You can use the scripts bellow to quick install tsuru with docker:

$ curl -O https://raw.github.com/globocom/tsuru/master/misc/docker-setup.bash; bash docker-setup.bash

Or follow this steps:

DNS server

You can integrate any DNS server with tsuru. Here: http://docs.tsuru.io/en/latest/misc/dns-forwarders.html you can find a example of how to install a DNS server integrated with tsuru

docker

Install docker:

$ wget -qO- https://get.docker.io/gpg | sudo apt-key add -
$ echo 'deb http://get.docker.io/ubuntu docker main' | sudo tee /etc/apt/sources.list.d/docker.list
$ sudo apt-get update
$ sudo apt-get install lxc-docker

Then edit /etc/init/docker.conf to start docker on tcp://127.0.0.1:4243:

$ cat > /etc/init/docker.conf <<EOF
description     "Docker daemon"

start on filesystem and started lxc-net
stop on runlevel [!2345]

respawn

script
    /usr/bin/docker -H tcp://127.0.0.1:4243 -d
end script

EOF

MongoDB

Tsuru needs MongoDB stable, distributed by 10gen. It’s pretty easy to get it running on Ubuntu

Redis

Tsuru uses Redis to communicate new routes. By default it points to a locally installed Redis server. Install on Ubuntu via apt-get:

$ sudo apt-get install redis-server

If you will use a remote Redis server, skip this and point your server on /etc/tsuru/tsuru.conf

Beanstalkd

Tsuru uses Beanstalkd as a work queue. Install the latest version, by doing this:

$ sudo apt-get install beanstalkd

Configuring beanstalkd to start, edit the /etc/default/beanstalkd and uncomment this line:

START=yes

Then start beanstalkd:

$ sudo service beanstalkd start

Gandalf

Tsuru uses Gandalf to manage Git repositories, you can install it from Tsuru PPA:

$ sudo apt-add-repository ppa:tsuru/ppa
$ sudo apt-get update
$ sudo apt-get install gandalf-server

Creating directory for bare template

Tsuru depends on some Git hooks, you will need to create the bare template directory, and download the hook from Tsuru repository:

$ sudo mkdir -p /home/git/bare-template/hooks
$ curl https://raw.github.com/globocom/tsuru/master/misc/git-hooks/post-receive | sudo tee /home/git/bare-template/hooks/post-receive
$ sudo chown -R git:git /home/git/bare-template

Configuring gandalf

$ cat > /etc/gandalf.conf <<EOF
bin-path: /usr/bin/gandalf-ssh
database:
  url: 127.0.0.1:27017
  name: gandalf
git:
  bare:
    location: /var/lib/gandalf/repositories
    template: /home/git/bare-template
host: localhost
bind: 127.0.0.1:8000
EOF

Change the host: localhost to your base domain.

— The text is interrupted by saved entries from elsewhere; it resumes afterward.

0.4066], ["O", 0.363, 0.4701, 0.6245], ["O", 0.2698, 0.6606, 0.4396], ["O", 0.1787, 0.9268, 0.5701], ["O", 0.5051, 0.2387, 0.9001], ["Hf", 0.6545, 0.84, 0.4864], ["O", 0.5398, 0.6702, 0.9698], ["Nb", 0.7671, 0.5235, 0.5481], ["O", 0.0651, 0.7806, 0.9192], ["O", 0.4324, 0.8263, 0.6724], ["Nb", 0.912, 0.6837, 0.4791], ["O", 0.3176, 0.6337, 0.9407], ["O", 0.6951, 0.3814, 0.5727], ["O", 0.6658, 0.4495, 0.6454], ["O", 0.9499, 0.7964, 0.4453], ["Nb", 0.4772, 0.1746, 0.5205], ["O", 0.3787, 0.1232, 0.9599], ["O", 0.6532, 0.8837, 0.7074], ["Hf", 0.8479, 0.0685, 0.5992], ["O", 0.5638, 0.9437, 0.4459], ["O", 0.8397, 0.3759, 0.5201], ["O", 0.7518, 0.9924, 0.4741], ["O", 0.9585, 0.0116, 0.9296], ["O", 0.2008, 0.4779, 0.4995], ["O", 0.5253, 0.1108, 0.5641], ["O", 0.3611, 0.335, 0.9878], ["Nb", 0.6376, 0.1054, 0.4575], ["Nb", 0.7054, 0.9502, 0.8948], ["Nb", 0.0799, 0.8382, 0.5974], ["Nb", 0.3342, 0.5955, 0.5875], ["O", 0.1285, 0.1509, 0.4029], ["O", 0.3024, 0.2259, 0.662], ["O", 0.2975, 0.8744, 0.5017], ["O", 0.1907, 0.9637, 0.9478], ["O", 0.0904, 0.8231, 0.6473], ["O", 0.3857, 0.8284, 0.831], ["O", 0.4184, 0.8019, 0.7463], ["O", 0.5769, 0.6501, 0.692], ["O", 0.9638, 0.2537, 0.4784], ["O", 0.3468, 0.4389, 0.4081], ["O", 0.1839, 0.7839, 0.7165], ["O", 0.2501, 0.6766, 0.5431], ["Hf", 0.9195, 0.852, 0.9273], ["Nb", 0.8515, 0.1878, 0.9265], ["Hf", 0.2177, 0.789, 0.9407], ["O", 0.3366, 0.016, 0.7129], ["Nb", 0.4555, 0.875, 0.8708], ["Hf", 0.3909, 0.7507, 0.5246], ["O", 0.1241, 0.9965, 0.8688]]}, "definitions": "The barrier for holes is the channel's valence edge less the insulator's, and that for electrons is the insulator's conduction edge less the channel's. By our own rule, the glass's valence edge passes over one filled level for every 20 anions, which in oxides usually puts it 0.2 to 0.7 eV under the highest, and with nitrogen can put it further. Its conduction edge passes over up to as many empty levels that are spread over fewer than ten atoms.", "run_times": ["r²SCAN and HSE06 on the channel's crystal in our DFT code (8 atoms): 279 s on 16 vCPUs (AMD EPYC).", "melt, quench and vibrations of the glass with PET-MAD, 6 runs (99 atoms): 2,102 to 2,988 s each on 4 vCPUs (AMD EPYC).", "r²SCAN relaxation of the glass in our DFT code, 6 runs (99 atoms): 211 to 707 s each on 16 vCPUs (AMD EPYC, Intel Xeon).", "levels of the glass in our DFT code, once with HSE06 and twice with dielectric-dependent PBE0, 6 runs (99 atoms): 361 to 695 s each on 16 vCPUs (AMD EPYC, Intel Xeon).", "melt and quench of the insulator on the channel with PET-MAD, 10 runs (232 atoms): 869 to 1,632 s each on 16 vCPUs (AMD EPYC).", "r²SCAN relaxation of the stack in our DFT code, 10 runs (232 atoms): 339 to 952 s each on 16 vCPUs (AMD EPYC, Intel Xeon)."]}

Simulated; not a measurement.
{"formula": "AcFeN2", "space_group": "P3_121", "property": "refractive index and optical absorption", "method": {"name": "r²SCAN by independent particles, moved to HSE06's gap, without excitons, local fields, phonons or spin–orbit coupling", "program": "dft", "known_error": "We have no test on magnets, and in our tests on 54 other crystals with direct gaps over 1.2 eV, it missed the refractive index measured below the gap by 3% on average."}, "notes": ["In a magnet one shift for all transitions is crude, and those within an ion's own shell, which colour many such crystals, are missing.", "HSE06 can open a false gap in a magnetic chalcogenide, pnictide or intermetallic compound of V, Cr, Fe, Co or Ni that is really a metal, or make a real gap far too wide: in one of our tests three times the measured one.", "The onsets share the error of HSE06's gap. In our tests on 44 magnetic insulators of 3d metals, HSE06 missed the measured gap, mostly an edge of absorption, by 0.7 eV on average, and was usually too wide.", "The remaining notes are on the crystal's structure and ground state.", "r²SCAN can choose the wrong magnetic order, or give one to a crystal that really has none."], "caution": "The crystal's structure or ground state is in some doubt; see the notes after the results.", "values": {"refractive_index_at_long_wavelengths": 2.99, "electronic_permittivity": 8.91, "refractive_index_at_589_nm": 3.48, "refractive_index_at_589_nm_by_polarisation": {"across c": 3.4, "along c": 3.65}, "birefringence_at_long_wavelengths": 0.122, "birefringence_at_589_nm": 0.252, "abbe_number": null, "onset_of_direct_absorption_at_1_per_μm_eV": 2.58, "onset_above_band_gap_eV": 0.22, "onset_of_direct_absorption_at_10_per_μm_eV": 2.59, "direct_absorption_at_589_nm_per_μm": 0, "efficiency_of_an_ideal_solar_cell_0.5_μm_thick_by_direct_absorption_percent": 9.9}, "structure": {"cell": {"a": 5.764, "c": 6.602}, "sites": [["Fe", "3a", 0.4225, 0, "1/3"], ["Ac", "3b", 0.3477, 0, "5/6"], ["N", "6c", 0.1332, 0.699, 0.4602]], "relaxed_in": "r²SCAN", "starting_structure": "a calculated one from the Alexandria database"}, "ground_state": {"method": "r²SCAN", "program": "dft", "energy_above_hull_meV_per_atom": 0, "magnetic_order": "antiferromagnetic"}, "notes_on_the_results": {"notes": ["Every transition is moved up by 1.02 eV, which makes the least direct gap 2.58 eV, as in HSE06. The band gap in HSE06 is 2.36 eV, and without phonons nothing is absorbed between the two.", "The transition across r²SCAN's least direct gap is weak: its Kane energy 2|p|²/m is 0.19 eV, as a mean over polarisations (0.05 across c and 0.49 along c). The first transition at that point whose mean Kane energy is 1 eV or more lies 2.68 eV higher. But absorption is strong just above that gap, so the transition across the least direct gap doesn't describe the edge.", "Up to 10 eV, the mean ε₂, smoothed by 0.1 eV, has peaks of 13 at 3.2 eV and 6.4 at 8.3 eV.", "The mean index rises by 1.1303 from 656 to 486 nm, for an Abbe number of 2.2, which doesn't count, since the crystal absorbs at or near those wavelengths.", "Sunlight (AM1.5G) offers 8.0 mA/cm² above the band gap of 2.36 eV, of which a film 500 nm thick on a mirror, with no reflection at its front, absorbs 5.2 by direct transitions. With only the radiative loss of a perfect absorber with that gap, a film's efficiency would be 9.9%.", "The remaining notes are on the crystal's structure and ground state.", "Without a U, the gap in r²SCAN of a compound with moments on an open d shell can be several times too narrow."]}, "run_times": {"this_property": ["HSE06 single point with band energies (24 atoms, 9 k-points, bands at 4 k-points, spin-polarised): 81 s on 32 vCPUs (Intel Xeon).", "r²SCAN single point with independent-particle optics, 2 runs (24 atoms, 144 k-points, spin-polarised): 98 s (1 k-point for the optics, 138 empty bands) and 70 min (181 empty bands, k·p interpolation between the k-points) on 16 vCPUs (Intel Xeon).", "Together these used 20 vCPU-hours."]}}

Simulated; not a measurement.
{"formula": "Sr3Pt3Ga", "space_group": "C2/m", "property": "relaxed structure and formation energy", "method": {"name": "r²SCAN", "program": "our DFT code", "known_error": "On alloys and other crystals with few anions or none in our tests, it missed measured formation enthalpies by 0.05 eV per atom and volumes by 1.5% on average. Its competing phases and elements may have used any of our builds. Put on one zero, their energies agreed within 0.13 meV per atom in nine of ten, but about one magnetic run in fifty ended in another state."}, "notes": ["A learned potential took the relaxation's first steps, and DFT finished it. No distortion of lower symmetry was looked for, except any that an order of spins or orbitals brings, so the crystal may be unstable against one.", "The values with spin–orbit coupling rest on a further run, with no atom moved. All the others leave it out. In our tests on six compounds, our DFT code and VASP differed by 0.01 eV per atom on average in the coupling's effect on the formation energy.", "The hull is built from a list of measured and predicted phases of these elements, in the same method. Most of those were relaxed by a learned potential and then loosely by DFT, which in a few left the potential's cell as it was.", "In our tests the cohesive energies of 22 transition metals missed by 0.4 eV per atom on average, and a compound carries its elements' errors in proportion.", "The states at the Fermi level are averaged over about 0.1 eV.", "A label such as Sr1 counts that element's sites, in the structure's order.", "The formation energy is relative to fcc Sr (ferromagnetic in r²SCAN, unlike the real metal; the moments lower that metal by about 8 meV per Sr atom), fcc Pt and α-Ga.", "Our list of phases has no other structure of this formula, so none was compared."], "values": {"formation_energy_eV_per_atom": -0.899, "energy_above_hull_meV_per_atom": 34, "cohesive_energy_eV_per_atom": 4.51, "band_gap_eV": 0.0, "states_at_fermi_level_per_eV_per_atom": 0.37, "unenhanced_sommerfeld_coefficient_mJ_per_K2_per_mol_of_atoms": 0.86, "density_g_per_cm3": 8.77, "volume_Å3_per_atom": 24.84, "magnetic_order": "none", "formation_energy_with_spin_orbit_eV_per_atom": -0.856, "band_gap_with_spin_orbit_eV": 0.0, "states_at_fermi_level_with_spin_orbit_per_eV_per_atom": 0.37, "dimensions_of_bonding": 3, "is_polar": false, "nearest_neighbours_Å": {"Pt–Ga": 2.54, "Pt–Pt": 2.74, "Sr–Pt": 3.11}, "neighbours": {"Sr1": "7 Pt at 3.15 to 3.52 Å, 4 Ga (2 at 3.19, 1 at 3.31 and 1 at 3.35 Å) and 3 Sr (2 at 3.79 and 1 at 3.84 Å)", "Sr2": "7 Pt at 3.21 to 3.37 Å and 6 Sr at 3.76 to 3.97 Å", "Sr3": "6 Pt at 3.11 to 3.42 Å, 2 Ga at 3.54 Å and 6 Sr at 3.76 to 3.99 Å", "Pt1": "3 Ga (2 at 2.55 and 1 at 2.63 Å), 1 Pt at 2.90 Å and 6 Sr at 3.19 to 3.52 Å", "Pt2": "2 Pt at 2.74 Å (114° apart) and 7 Sr at 3.14 to 3.25 Å", "Pt3": "1 Ga at 2.54 Å, 1 Pt at 2.74 Å (Ga–Pt–Pt 124°) and 7 Sr at 3.11 to 3.42 Å", "Ga": "4 Pt (1 at 2.54, 2 at 2.55 and 1 at 2.63 Å), 6 Sr at 3.19 to 3.54 Å and 2 Ga at 3.47 Å"}, "lowest_mixture_of_other_formulas": [{"formula": "Sr2Pt2Ga", "space_group": "C2/c", "share_of_atoms": 0.714, "formation_energy_eV_per_atom": -0.946, "structure_is_by_analogy": true}, {"formula": "SrPt", "space_group": "P6_3/mmc", "share_of_atoms": 0.286, "formation_energy_eV_per_atom": -0.902, "structure_is_by_analogy": true}], "energy_above_that_mixture_meV_per_atom": 34}, "structure": {"cell": {"a": 11.182, "b": 4.419, "c": 15.127, "beta": 111.49}, "sites": [["Sr", "4i", 0.0234, 0, 0.3804], ["Sr", "4i", 0.1017, 0, 0.9239], ["Sr", "4i", 0.2501, 0, 0.229], ["Pt", "4i", 0.3608, 0, 0.459], ["Pt", "4i", 0.3903, 0, 0.9201], ["Pt", "4i", 0.4365, 0, 0.7546], ["Ga", "4i", 0.2598, 0, 0.5909]], "relaxed_in": "r²SCAN", "before_relaxation": {"source": "a calculated one from the Alexandria database", "space_group": "C2/m", "cell": {"a": 11.25, "b": 4.462, "c": 15.189, "beta": 111.2}, "sites": [["Sr", "4i", 0.0234, 0, 0.3807], ["Sr", "4i", 0.1023, 0, 0.9238], ["Sr", "4i", 0.2488, 0, 0.2287], ["Pt", "4i", 0.3628, 0, 0.4585], ["Pt", "4i", 0.3903, 0, 0.9202], ["Pt", "4i", 0.4387, 0, 0.7544], ["Ga", "4i", 0.2605, 0, 0.5906]]}}, "notes_on_the_results": {"notes": ["The relaxed crystal is itself among the listed phases, one from Alexandria.", "No lower state came from starting with parallel spins."]}, "run_times": {"relaxation_and_ground_state": ["The learned potential PET-MAD, first guess at the structure, which DFT may not use (14 atoms): 15 s on 4 vCPUs (AMD EPYC).", "Our DFT code, r²SCAN single point (14 atoms, 36 k-points, spin-polarised): 23 s on 4 vCPUs (AMD EPYC).", "Our DFT code, r²SCAN single point, 4 runs (14 atoms): from 8 s (120 k-points, light settings) to 19 s (288 k-points) on 16 vCPUs (AMD EPYC), summing to 55 s.", "Our DFT code, r²SCAN relaxation (14 atoms, 144 k-points, 5 steps): 23 s on 16 vCPUs (Intel Xeon).", "Our DFT code, r²SCAN single point with band energies (14 atoms, 144 k-points, bands at 232 k-points): 35 s on 16 vCPUs (AMD EPYC).", "Our DFT code, r²SCAN single point with density of states (14 atoms, 64 k-points, 512-point k-mesh for the density of states): 24 s on 16 vCPUs (Intel Xeon).", "Our DFT code, r²SCAN+SOC single point with density of states (14 atoms, 64 k-points, 512-point k-mesh for the density of states): 63 s on 16 vCPUs (AMD EPYC).", "Together these used 56 vCPU-minutes."]}}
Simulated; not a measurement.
{"formula": "GeS2", "space_group": "I4_1/acd", "property": "point defect", "of": {"defect": "F on S's site", "site": ["S", "16d", 0, 0.25, 0.0137]}, "method": {"name": "HSE06 supercell at one k-point, with the atoms held where r²SCAN+rVV10 left them after a search in PBEsol, and corrected for its size", "program": "VASP 6.6.1, with our DFT code for the band gap and the permittivities, and pydefect 0.10.1 for the correction", "known_error": "Twenty donors' levels were 0.13 eV from measured ones on average, but the eight deeper than 0.1 eV were 0.3 off and the worst 1.2."}, "notes": ["Only the nearest neighbours are listed, so longer bonds may be left out.", "The remaining notes are on the crystal's structure and ground state.", "The gap in r²SCAN+rVV10 is typically 20 to 30% too narrow, by our tests."], "caution": "Some of these results are doubtful; see the notes after them.", "structure": {"origin_choice": 2, "cell": {"a": 11.046, "c": 18.837}, "sites": [["Ge", "32g", 0.0943, 0.1247, 0.3109], ["S", "16d", 0, 0.25, 0.0137], ["S", "16e", 0.2125, 0, 0.25], ["S", "32g", 0.0307, 0.0136, 0.8759]], "relaxed_in": "r²SCAN+rVV10", "starting_structure": "a calculated one from the Materials Project"}, "values": {"host_band_gap_eV": 3.36, "stable_charges": [1, 0, -1], "transition_levels": [{"charges": "+1/0", "above_valence_band_eV": 1.79, "below_conduction_band_eV": 1.56}, {"charges": "0/-1", "above_valence_band_eV": 2.0, "below_conduction_band_eV": 1.36}]}, "ground_state": {"method": "r²SCAN+rVV10", "program": "our DFT code", "energy_above_hull_meV_per_atom": 0, "magnetic_order": "none"}, "notes_on_the_results": {"notes": ["Charges from +1 to −1 were calculated, in a supercell of 48 atoms whose images lie 11.0 Å apart. There, at one mean-value k-point, away from Γ, VASP relaxed twelve defect structures with PBEsol, and then, with r²SCAN+rVV10, the best at each charge that the defect held. A relaxation stops, often at its first step in the second functional, once it is predicted to gain under 4 meV more in the first or 8 meV in the second, and that gain is counted. One that runs out of steps may have up to 50 meV left. The size correction (after Kumagai and Oba) uses a static permittivity of 6.4 to 6.8 by axis. Of three sites it is on the one that is lowest at a charge of +1, by 0.00 and 0.23 eV in PBEsol. Its other charges were started only there, and on another site its levels may differ.", "VASP then ran HSE06 on three of the defect's structures and on the perfect cell, with the atoms held. Those are the states that were stable in r²SCAN or might become so, and the hybrid hasn't tested any other charge. The valence-band top is the perfect cell's highest level, moved by r²SCAN's step from its k-point to the true top, and the gap of 3.4 eV is HSE06's by our DFT code.", "As the Fermi level rises through the gap, the defect's charge goes from +1 to 0, then −1. (+1/0) lies 1.79 eV above the valence-band top and 1.56 eV below the conduction-band bottom. (0/−1) lies 2.00 eV above the valence-band top and 1.36 eV below the conduction-band bottom.", "Counting from the valence-band top, the study from r²SCAN+rVV10's energies, in the same gap, has (+1/0) at 1.64 eV; (0/−1) at 2.02 eV.", "At a charge of +1, it has 2 Ge at 2.00 Å, where S had 2 Ge at 2.23 Å, and lies 0.8 Å off the site. At a charge of 0, with one unpaired electron and 61% of the atoms' spin on one Ge and one S, it has 1 Ge at 1.80 Å, where S had 2 Ge at 2.23 Å (of which 1 Ge is now 2.59 Å away), and lies 0.7 Å off the site. At a charge of −1, it has 1 Ge at 1.82 Å, where S had 2 Ge at 2.23 Å (of which 1 Ge is now 2.95 Å away), and lies 0.9 Å off the site.", "The charge 0 is stable by only 0.10 eV, which is within this method's error, so it may not be stable at all. HSE06 often makes so wide a gap too narrow, by a few tenths of an eV or, in the widest, by over 2 eV, so levels may lie further from one edge or both than is given, and one just inside the true gap may be missed.", "Another form of this crystal is 2 meV per atom lower, so this one may be unstable to a distortion that this supercell can't hold."]}, "run_times": {"this_property": ["Our DFT code, r²SCAN single point (48 atoms, 2×2×2 k-mesh): 22 s on 4 vCPUs (AMD EPYC).", "Our DFT code, r²SCAN single point (48 atoms, 32 k-points): 20 s on 16 vCPUs (AMD EPYC).", "Our DFT code, r²SCAN single point with band energies, 4 runs (48 atoms): from 15 s (16 k-points, bands at 4 k-points) to 40 s (2×2×2 k-mesh, bands at 31 k-points) on 16 vCPUs (AMD EPYC), summing to 99 s.", "Our DFT code, HSE06 single point with band energies (48 atoms, 9 k-points, bands at 2 k-points): 3.8 min on 32 vCPUs (AMD EPYC).", "Our DFT code, r²SCAN DFPT Γ-point phonons, permittivity and Born charges with their ground state (48 atoms, 16 k-points, further k-points of its own for the field's response): 4.5 min on 16 vCPUs (AMD EPYC).", "pydefect, finite-size charge corrections, 13 runs: 2 to 3 s each on 4 vCPUs, summing to 30 s.", "Its runs, timed or not, include those on the perfect crystal, and the semilocal search for the defect's structures."]}}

Starting Gandalf and git-daemon

This one is easy:

$ sudo start git-daemon
$ sudo start gandalf-server

Tsuru API and collector

You can also install Tsuru API and Collector from Tsuru PPA:

$ sudo apt-get install tsuru-server gandalf-server

Configuring

Before running tsuru, you must configure it. By default, tsuru will look for the configuration file in the /etc/tsuru/tsuru.conf path. You can check a sample configuration file and documentation for each tsuru setting in the “Configuring tsuru” page.

The debian package will create the file, you may open it and customize some settings, or you can download the sample configuration file from Github:

$ sudo curl -sL https://raw.github.com/globocom/tsuru/master/etc/tsuru-docker.conf -o /etc/tsuru/tsuru.conf

By default, this configuration will use the tsuru image namespace, so if you try to create an application using python platform, tsuru will search for an image named tsuru/python. You can change this default behavior by changing the docker:repository-namespace config field.

You’ll also need to enable Tsuru API, Collector and SSH agent on /etc/default/tsuru-server:

$ cat > /etc/default/tsuru-server <<EOF
TSR_API_ENABLED=yes
TSR_COLLECTOR_ENABLED=yes

TSR_SSH_AGENT_ENABLED=yes
TSR_SSH_AGENT_USER=ubuntu
TSR_SSH_AGENT_LISTEN=127.0.0.1:4545
TSR_SSH_AGENT_PRIVATE_KEY=/var/lib/tsuru/.ssh/id_rsa
EOF

Running

Now that you have tsr properly installed, and you configured tsuru, you’re three steps away from running it.

Start api, collector and docker-ssh-agent

$ sudo start tsuru-server-collector
$ sudo start tsuru-server-api
$ sudo start tsuru-ssh-agent

You can see the logs in:

$ sudo tail -f /var/log/syslog

Creating Docker Images

Now it’s time to import the Docker images for your platforms. You can build your own docker image, or you can use our images as following:

# Add an alias for docker to make your life easier (add it to your .bash_profile)
$ alias docker='docker -H 127.0.0.1:4243'
# Build the wanted platform, here we are adding the static platform(webserver)
$ docker build -t tsuru/static https://raw.github.com/flaviamissi/basebuilder/master/static/Dockerfile
# Now you can see if your image is ready - you should see the tsuru/static as an repository
$ docker images
# If you want all the other platforms, just run the command bellow
$ for image in nodejs php python ruby; do docker build -t tsuru/$image https://raw.github.com/flaviamissi/basebuilder/master/$image/Dockerfile;done
# To see if everything went well - just take a look in the repository column
$ docker images
# Now create your apps!

Using tsuru

Congratulations! At this point you should have a working tsuru server running on your machine, follow the tsuru client usage guide to start build your apps.